David was recently privileged to attend a small invitation conference organised by Peter Griffiths, retiring head of PSHE at OFSTED. Peter was at his vigorous, generous best, and we welcome the appointment of Margaret Jones to the post. We look forward to her first visit to us in Exeter.
Peter has been a friend of SHEU for over 20 years and I recognise that he had considerable influence on the way our structure and services evolved, and too upon my personal career. We have also witnessed the effects of his positive and constructive on many other people across the years. Ted Wragg, who also showed continuous interest in our development, held Peter in very high regard. They both were members of our Advisory Group over many years and which has served us so well as a sounding board. It would be nice if Peter should continue as a member.
(If there is anyone reading this text who would like to support us as a member of our Advisory Group, please make contact with SHEU).
Peter will be missed by so many people who we are sure will join with us in wishing him well in a long and happy retirement. We are given to understand some gardening may feature in his next adventures. I may have some advice to offer, at least where rabbits are concerned.

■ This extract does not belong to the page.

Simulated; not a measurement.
{"formula": "Sc5Ru6Sb", "space_group": "Immm", "property": "electric field gradients and quadrupole couplings", "method": {"name": "r²SCAN", "program": "dft", "known_error": "In our tests on 74 crystals, 83 quadrupole couplings of various elements lay typically 10% from the measured ones, and within 25% four times in five, though small ones can be far off."}, "notes": ["The gradients are for atoms at rest. Vzz is the tensor's principal value of largest size. A coupling is the size of eQVzz/h, for the isotope's tabulated quadrupole moment Q (Stone, IAEA, INDC(NDS)-0833, 2021). A site's number counts its element's sites in the structure's order.", "Spin–orbit coupling is left out, which can move the gradients at and beside Sb. In our tests it moved some heavy elements' by next to nothing, and Bi's in Bi₂Se₃ by over half."], "caution": "Some of these results are doubtful; see the notes after them.", "structure": {"cell": {"a": 4.505, "b": 6.4, "c": 13.509}, "sites": [["Sc", "2a", 0, 0, 0], ["Sc", "4i", 0, 0, 0.3365], ["Sc", "4j", 0.5, 0, 0.1683], ["Ru", "4h", 0, 0.2484, 0.5], ["Ru", "8l", 0, 0.2509, 0.165], ["Sb", "2d", 0.5, 0, 0.5]], "relaxed_in": "r²SCAN", "starting_structure": "a guess, made by putting other elements into another crystal's structure, and relaxing or resizing it with learned potentials"}, "values": {"sites": {"Sc1": {"Vzz_1e21_V_per_m2": -1.85, "asymmetry": 0.01, "isotope": "45Sc", "quadrupole_coupling_size_MHz": 9.85, "highest_NQR_line_MHz": 2.11}, "Sc2": {"Vzz_1e21_V_per_m2": 0.69, "asymmetry": 0.28, "isotope": "45Sc", "quadrupole_coupling_size_MHz": 3.65, "highest_NQR_line_MHz": 0.776}, "Sc3": {"Vzz_1e21_V_per_m2": null}, "Ru1": {"Vzz_1e21_V_per_m2": 4.22, "asymmetry": 0.03, "isotope": "101Ru", "quadrupole_coupling_size_MHz": 46.9, "highest_NQR_line_MHz": 14.1}, "Ru2": {"Vzz_1e21_V_per_m2": -3.53, "asymmetry": 0.04, "isotope": "101Ru", "quadrupole_coupling_size_MHz": 39.2, "highest_NQR_line_MHz": 11.8}, "Sb": {"Vzz_1e21_V_per_m2": -1.83, "asymmetry": 0.17, "Vzz_axis": "along c", "isotope": "121Sb", "quadrupole_coupling_size_MHz": 24.0, "highest_NQR_line_MHz": 7.15}}}, "ground_state": {"method": "r²SCAN", "program": "dft", "energy_above_hull_meV_per_atom": 0, "magnetic_order": "none"}, "notes_on_the_results": {"notes": ["In 10²¹ V/m², Vzz comes out as +0.07 (asymmetry 0.93) at Sc3. That isn't given as a value, since it changes much with the k-points.", "By Löwdin's projections, Sb's p orbital along the axis of Vzz holds 1.13 electrons, and the two across it 1.11 each on average. These counts move charge from anions to cations, so they compare only between sites with like neighbours, and to about 0.03 electron. In our tests an imbalance of under 0.2 electron followed the gradient poorly.", "At Sc1, Sc2, Ru1 and Ru2, a coarser mesh of k-points may change the gradient by up to a quarter, or by 0.04 × 10²¹ V/m² where it is small.", "Where the asymmetry is near 1, Vzz's sign and axis say little."]}, "run_times": {"this_property": ["r²SCAN single point with electric field gradients, 2 runs (12 atoms): 12 s (480 k-points) and 14 s (960 k-points) on 16 vCPUs (AMD EPYC).", "r²SCAN single point (12 atoms, 480 k-points): 15 s on 16 vCPUs (AMD EPYC).", "Together these used 11 vCPU-minutes."]}}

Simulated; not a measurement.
{"formula": "Sr3As4", "space_group": "Fdd2", "property": "point defect", "of": {"defect": "Te on As's site", "site": ["As", "16b", 0.0859, 0.3299, 0.4811]}, "method": {"name": "HSE06 supercell at one k-point, with the atoms held where r²SCAN+rVV10 left them after a search in PBEsol, and corrected for its size", "program": "VASP 6.6.1, with our DFT code for the band gap and the permittivities, and pydefect 0.10.1 for the correction", "known_error": "Twenty donors' levels were 0.13 eV from measured ones on average, but the eight deeper than 0.1 eV were 0.3 off and the worst 1.2."}, "notes": ["Charges from +1 to −1 were calculated, in a supercell of 56 atoms whose images lie 12.0 Å apart. There, at one mean-value k-point, away from Γ, VASP relaxed eleven defect structures with PBEsol, and then, with r²SCAN+rVV10, the best at each charge that the defect held. A relaxation stops, often at its first step in the second functional, once it is predicted to gain under 4 meV more in the first or 8 meV in the second, and that gain is counted. One that runs out of steps may have up to 50 meV left. The size correction (after Kumagai and Oba) uses a static permittivity of 13.5 to 18.7 by axis. Of two sites it is on the one that is lowest at a charge of +1, by 0.69 eV in PBEsol. Its other charges were started only there, and on another site its levels may differ.", "Only the nearest neighbours are listed, so longer bonds may be left out."], "caution": "Some of these results are doubtful; see the notes after them.", "values": {"host_band_gap_eV": 1.14, "stable_charges": [1, 0, -1], "transition_levels": [{"charges": "+1/0", "above_valence_band_eV": 0.58, "below_conduction_band_eV": 0.56}, {"charges": "0/-1", "above_valence_band_eV": 0.81, "below_conduction_band_eV": 0.34}]}, "structure": {"cell": {"a": 14.845, "b": 17.854, "c": 5.975}, "sites": [["Sr", "8a", 0, 0, 0], ["Sr", "16b", 0.002, 0.1672, 0.4745], ["As", "16b", 0.0859, 0.3299, 0.4811], ["As", "16b", 0.0859, 0.4978, 0.001]], "relaxed_in": "r²SCAN+rVV10", "starting_structure": "a measured one from the Crystallography Open Database"}, "ground_state": {"method": "r²SCAN+rVV10", "program": "our DFT code", "energy_above_hull_meV_per_atom": 0, "magnetic_order": "none"}, "notes_on_the_results": {"notes": ["VASP then ran HSE06 on three of the defect's structures and on the perfect cell, with the atoms held. Those are the states that were stable in r²SCAN or might become so, and the hybrid hasn't tested any other charge. The valence-band top is the perfect cell's highest level, moved by r²SCAN's step from its k-point to the true top, and the gap of 1.1 eV is HSE06's by our DFT code.", "As the Fermi level rises through the gap, the defect's charge goes from +1 to 0, then −1. (+1/0) lies 0.58 eV above the valence-band top and 0.56 eV below the conduction-band bottom. (0/−1) lies 0.81 eV above the valence-band top and 0.34 eV below the conduction-band bottom.", "Counting from the valence-band top, the study from r²SCAN+rVV10's energies, in the same gap, has (+1/0) at 0.53 eV; (0/−1) at 0.80 eV.", "At a charge of +1, it has 1 As at 2.76 Å and 5 Sr at 3.28 to 3.36 Å, where As had 1 As at 2.47 Å and 5 Sr at 3.14 to 3.30 Å. At a charge of 0, with one unpaired electron and 66% of the atoms' spin on one As and one Te, it has 1 As at 3.13 Å and 6 Sr at 3.22 to 3.38 Å, where As had 1 As at 2.47 Å and 6 Sr at 3.14 to 3.30 Å, and lies 0.3 Å off the site. At a charge of −1, it has 6 Sr at 3.14 to 3.38 Å and 2 As at 3.51 to 3.75 Å, where As had 1 As at 2.47 Å and 6 Sr at 3.14 to 3.30 Å, and lies 0.5 Å off the site.", "The charge 0 is stable by only 0.12 eV, which is within this method's error, so it may not be stable at all.", "The remaining notes are on the crystal's structure and ground state.", "At its size, the gap in r²SCAN+rVV10 is typically 20 to 40% too narrow, by our tests, and can be under half the real one."]}, "run_times": {"this_property": ["Our DFT code, r²SCAN single point, 2 runs (14 atoms): 14 s (24 k-points) and 41 s (160 k-points) on 4 vCPUs (AMD EPYC).", "Our DFT code, r²SCAN single point with band energies (14 atoms, 81 k-points, bands at 89 k-points): 86 s on 16 vCPUs (Intel Xeon).", "Our DFT code, r²SCAN single point with band energies, 2 runs (14 atoms): 36 s (75 k-points, bands at 4 k-points) and 38 s (81 k-points, bands at 18 k-points) on 4 vCPUs (AMD EPYC).", "Our DFT code, HSE06 single point with band energies (14 atoms, 45 k-points, bands at 3 k-points): 6.7 min on 16 vCPUs (Intel Xeon).", "Our DFT code, r²SCAN DFPT Γ-point phonons, permittivity and Born charges with their ground state (14 atoms, 81 k-points, further k-points of its own for the field's response): 3.0 min on 16 vCPUs (AMD EPYC).", "pydefect, finite-size charge corrections, 12 runs: 2 to 3 s each on 4 vCPUs, summing to 26 s.", "Its runs, timed or not, include those on the perfect crystal, and the semilocal search for the defect's structures."]}}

David Regis, our research manager, has been immersed in the work of the Unit over many, many years (21) and his wide ranging knowledge of the ways young people behave and think and feel is enormous, and probably second to no other in England. He joined us when he came to Exeter to study for a PhD. (He loves puzzles and his recreational pursuit is chess).

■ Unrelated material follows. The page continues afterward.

"on_the_full_layer": {"the_layer_alone": {"room_above_the_roomiest_site_Å": 2.2, "work_function_eV": 1.96, "dipole_e_Å": 0.55}, "binding": {"doubts": ["Some of these results are doubtful; see the notes after them."], "value": {"quantity": "adsorption energy of the whole precursor, which is negative where it binds", "eV": {"r²SCAN+rVV10": -0.51, "optB88-vdW": -0.63, "rev-vdW-DF2": -0.43}, "agreement": "The slab's 3 methods with dispersion agree on the sign, and span 0.20 eV, or 39% of r²SCAN+rVV10's value."}, "held_by": "no bond or hydrogen bond, going by distances", "shortest_distances_Å": {"its H to an inhibitor's H": 2.16}, "height_of_its_Ru_above_the_undisturbed_layer's_highest_heavy_atom_Å": 2.7, "bader_charge_of_the_bound_molecule_e": -0.04, "notes": ["optB88-vdW's values are less sure, since the program warned of the bound precursor (density in vacuum).", "rev-vdW-DF2's values are less sure, since the program warned of the bound precursor (density in vacuum)."], "notes_on_the_results": {"doubts": ["The program warned of the electronic state or energy of the bound precursor (density in vacuum)."]}}, "reactions": [{"sort": "scission of its Ru–CO bond", "equation": "Ru(tmm)(CO)₃ → Ru(tmm)(CO)₂* + CO*", "outcome": "Its products lie above any top that was found, so it rises to them.", "values": [{"quantity": "reaction energy with all the products on the surface, from the layer and the gas apart", "eV": {"r²SCAN+rVV10": 0.22, "optB88-vdW": 0.05, "rev-vdW-DF2": 0.39}, "agreement": "The slab's 3 methods with dispersion agree on the sign, and span 0.34 eV, or 155% of r²SCAN+rVV10's value."}], "states": [{"state": "the products on the surface", "energy_eV": 0.22, "lengths_Å": {"Ru239–C250": 3.28, "C250–Ti133": 2.05}, "height_of_its_Ru_above_the_undisturbed_layer's_highest_heavy_atom_Å": 0.8, "bonded_neighbours_Å": {"Ti133": "C250 2.05, N146 2.12, N151 2.14, N150 2.15, N145 2.16, N113 2.18", "Ru239": "C252 1.88, C254 1.88, C241 2.07, C243 2.16, C242 2.25, C240 2.26, O251 2.23", "C250": "O251 1.18, Ti133 2.05"}, "bader_charges_e": {"Ti133": 1.81, "Ru239": 0.92, "C250": 0.67}, "work_function_eV": 2.64, "dipole_e_Å": -0.13}], "positions_Å": {"the products on the surface": "N113 12.03 2.66 10.22; Ti133 12.03 2.68 12.40; N145 9.98 3.35 12.36; N146 12.70 4.69 12.35; N150 11.35 0.64 12.32; N151 14.05 1.99 12.33; Ru239 12.12 2.32 17.68; C240 10.39 1.00 18.30; C241 11.69 0.55 18.67; C242 12.54 0.11 17.62; C243 12.35 1.41 19.63; H244 9.74 1.43 19.06; H245 9.90 0.53 17.45; H246 13.56 -0.15 17.85; H247 12.10 -0.35 16.73; H248 13.38 1.19 19.89; H249 11.75 1.87 20.41; C250 11.79 2.50 14.42; O251 11.49 2.31 15.54; C252 11.43 3.98 18.22; O253 11.03 4.98 18.65; C254 13.87 2.97 17.49; O255 14.95 3.36 17.47"}}, {"sort": "an attack at a lone pair of the inhibitor's O", "equation": "[CH₃O]* + Ru(tmm)(CO)₃ → [CH₃O]Ru(tmm)(CO)₂* + CO", "outcome": "The reaction's top is no saddle, but a structure with its bonds held at the far end of the learned potential's path, which was still rising there. On the way in between the inhibitors, the potential found no hump that lay above both its own top of the reaction and a level 1.1 eV under the gas.", "doubts": ["Some of these results are doubtful; see the notes after them."], "values": [{"quantity": "energy of the constrained top, from the layer and the gas apart", "eV": {"r²SCAN+rVV10": 1.75, "optB88-vdW": 1.74, "rev-vdW-DF2": 2.06}, "agreement": "The slab's 3 methods with dispersion agree on the sign, and span 0.32 eV, or 18% of r²SCAN+rVV10's value."}, {"quantity": "barrier, from the bound precursor to the constrained top", "eV": {"r²SCAN+rVV10": 2.25, "optB88-vdW": 2.38, "rev-vdW-DF2": 2.49}, "agreement": "The slab's 3 methods with dispersion span 0.24 eV, or 11% of r²SCAN+rVV10's value."}, {"quantity": "reaction energy with its last product in the gas, from the layer and the gas apart", "eV": {"r²SCAN+rVV10": 1.1, "optB88-vdW": 1.07, "rev-vdW-DF2": 1.36}, "agreement": "The slab's 3 methods with dispersion agree on the sign, and span 0.29 eV, or 26% of r²SCAN+rVV10's value."}], "states": [{"state": "the reaction's top", "energy_eV": 1.75, "lengths_Å": {"Ru239–O183": 2.02, "Ru239–C250": 2.74}, "height_of_its_Ru_above_the_undisturbed_layer's_highest_heavy_atom_Å": -0.6, "bonded_neighbours_Å": {"O183": "C182 1.42, Ru239 2.02, Ti132 2.26", "Ru239": "C254 1.87, C252 1.87, C241 2.09, C243 2.23, C242 2.26, C240 2.34, O183 2.02", "C250": "O251 1.16"}, "bader_charges_e": {"O183": -1.15, "Ru239": 1.03, "C250": 1.04}, "work_function_eV": 2.37, "dipole_e_Å": 0.13}, {"state": "the surface without what leaves", "energy_eV": 1.1, "lengths_Å": {"Ru239–O183": 2.22}, "height_of_its_Ru_above_the_undisturbed_layer's_highest_heavy_atom_Å": -0.9, "bonded_neighbours_Å": {"O183": "C182 1.41, Ti132 2.10, Ru239 2.22", "Ru239": "C252 1.83, C254 1.89, C241 2.06, C243 2.18, C240 2.23, C242 2.29, O183 2.22"}, "bader_charges_e": {"O183": -1.17, "Ru239": 0.97}, "work_function_eV": 2.32, "dipole_e_Å": 0.19}], "notes_on_the_results": {"doubts": ["A bond is held shorter in its top than in its product, which may raise that top.", "In DFT its products didn't keep the equation's bonds while they lay together on the surface, so only their energy apart is given.", "The springs bear a force of up to 2.8 eV/Å in the reaction's top, so it may lie some tenths of an eV from a true saddle."]}}], "not_searched": ["The clean face's reaction Ru(tmm)(CO)₃ → C₇H₅O₃Ru* + H*, by C–H scission, with the H going to the face's N wasn't searched here.", "The clean face's reaction Ru(tmm)(CO)₃ → RuC₇H₆O₃*, with new covalent bonds wasn't searched here."], "rates": {"celsius": [150, 250, 350], "gas_pressure_Pa": 10, "log10_collisions_with_a_site_per_second": [4.2, 4.2, 4.1], "the_whole_molecule": {"vibrations": "estimated", "entropy_of_adsorption_J_per_mol_K_at_250_C_and_1_bar": -184, "desorption": {"log10_rate_constant_per_second": {"r²SCAN+rVV10": [12.8, "at once", "at once"], "rev-vdW-DF2": ["at once", "at once", "at once"], "optB88-vdW": [11.3, 12.5, "at once"]}}, "log10_share_of_sites_taken_if_it_did_not_react": {"r²SCAN+rVV10": [-8.6, -9.6, -10.2], "rev-vdW-DF2": [-9.5, -10.3, -10.8], "optB88-vdW": [-7.1, -8.4, -9.2], "spread": [2.4, 1.9, 1.6]}}, "reactions": [{"equation": "Ru(tmm)(CO)₃ → Ru(tmm)(CO)₂* + CO*", "note": "Its energy rises all the way to its products, with no transition state. By r²SCAN+rVV10 at 150 °C its product mostly falls back, so its rate rests on the assumed further step, and would be higher if that is quicker.", "vibrations": "from the clean face and estimated", "log10_rate_of_first_reaching_its_product_per_site_per_second": {"r²SCAN+rVV10": [-3.1, -2.5, -2.1], "rev-vdW-DF2": [-5.2, -4.2, -3.5], "optB88-vdW": [-1.1, -0.9, -0.7], "spread": [4.1, 3.3, 2.8]}, "log10_rate_per_site_per_second_if_it_were_the_only_reaction": {"r²SCAN+rVV10": [-16.0, -15.6, -15.2], "rev-vdW-DF2": [-18.1, -17.3, -16.6], "optB88-vdW": [-14.0, -13.9, -13.9], "spread": [4.1, 3.4, 2.7]}}, {"equation": "[CH₃O]* + Ru(tmm)(CO)₃ → [CH₃O]Ru(tmm)(CO)₂* + CO, where the inhibitor's group is in square brackets", "note": "A constrained structure stands in for its transition state, so its rate is rough.", "vibrations": "estimated", "over_its_transition_state_from_the_bound_molecule": {"log10_prefactor_per_second_at_250_C": 13.2, "arrhenius_activation_energy_eV_at_250_C": {"r²SCAN+rVV10": 2.2, "rev-vdW-DF2": 2.44, "optB88-vdW": 2.33}, "log10_rate_constant_per_second": {"r²SCAN+rVV10": [-13.1, -8.1, -4.6], "rev-vdW-DF2": [-15.9, -10.4, -6.6], "optB88-vdW": [-14.5, -9.2, -5.6], "spread": [2.8, 2.3, 2.0]}}, "log10_chance_that_a_colliding_molecule_reacts_before_it_leaves": {"r²SCAN+rVV10": [-25.9, -21.8, -19.0], "rev-vdW-DF2": [-29.7, -24.9, -21.6], "optB88-vdW": [-25.9, -21.8, -19.0], "spread": [3.8, 3.1, 2.6]}, "log10_rate_per_site_per_second_if_it_were_the_only_reaction": {"r²SCAN+rVV10": [-21.7, -17.7, -14.9], "rev-vdW-DF2": [-25.4, -20.7, -17.4], "optB88-vdW": [-21.6, -17.6, -14.8], "spread": [3.8, 3.1, 2.6]}}]}}, "on_the_layer_with_one_molecule_missing": {"the_layer_alone": {"room_above_the_roomiest_site_Å": 4.1, "work_function_eV": 2.06, "dipole_e_Å": 0.46}, "binding": {"value": {"quantity": "adsorption energy of the whole precursor,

David has worked closely with Peter and writes as follows:
Recently/currently there are two or three major reports from Peter's office to which we were able to provide relevant support particularly in the provision of background information. These were:
Sex and Relationship Education Report 
Time for change? PSHE review 
For these reports, SHEU were able to supply some contextual information about the changing lifestyles of young people, and what these might mean for PSHE. For some issues, we have records going back to the early 1980s.
Parents are generally less likely to be seen as the main source than previously; the decline has been particularly marked for Year 8 females.
School lessons have seen a contrasting rise in being recognised as the main source of sex information for young people, especially Year 10 females
This is a good news story about how well schools are doing, we feel, although we also have some concern about how parents might be feeling.
The first concern, when data like these were seen, was that the young people were being critical of their parents, but in fact they were much more generous than that - when interviewed the usual response was that in an ideal world parents would be the main source, but they accepted that this was in fact unlikely, due to embarrassment on both sides.
There was also concern about the teachers: how were they feeling? Other studies have shown that most parents and children welcome schools' involvement in sex education, and if the question were "what is your most accurate source of information?" or "what is your main source of information on contraception?" we should expect that the figures for lessons (both IS and SHOULD BE) would be even higher.
In an ideal world both parents and teachers would play a role in sex education and would also work together on it. SHEU have designed an INSET workshop for use in schools to promote this collaboration.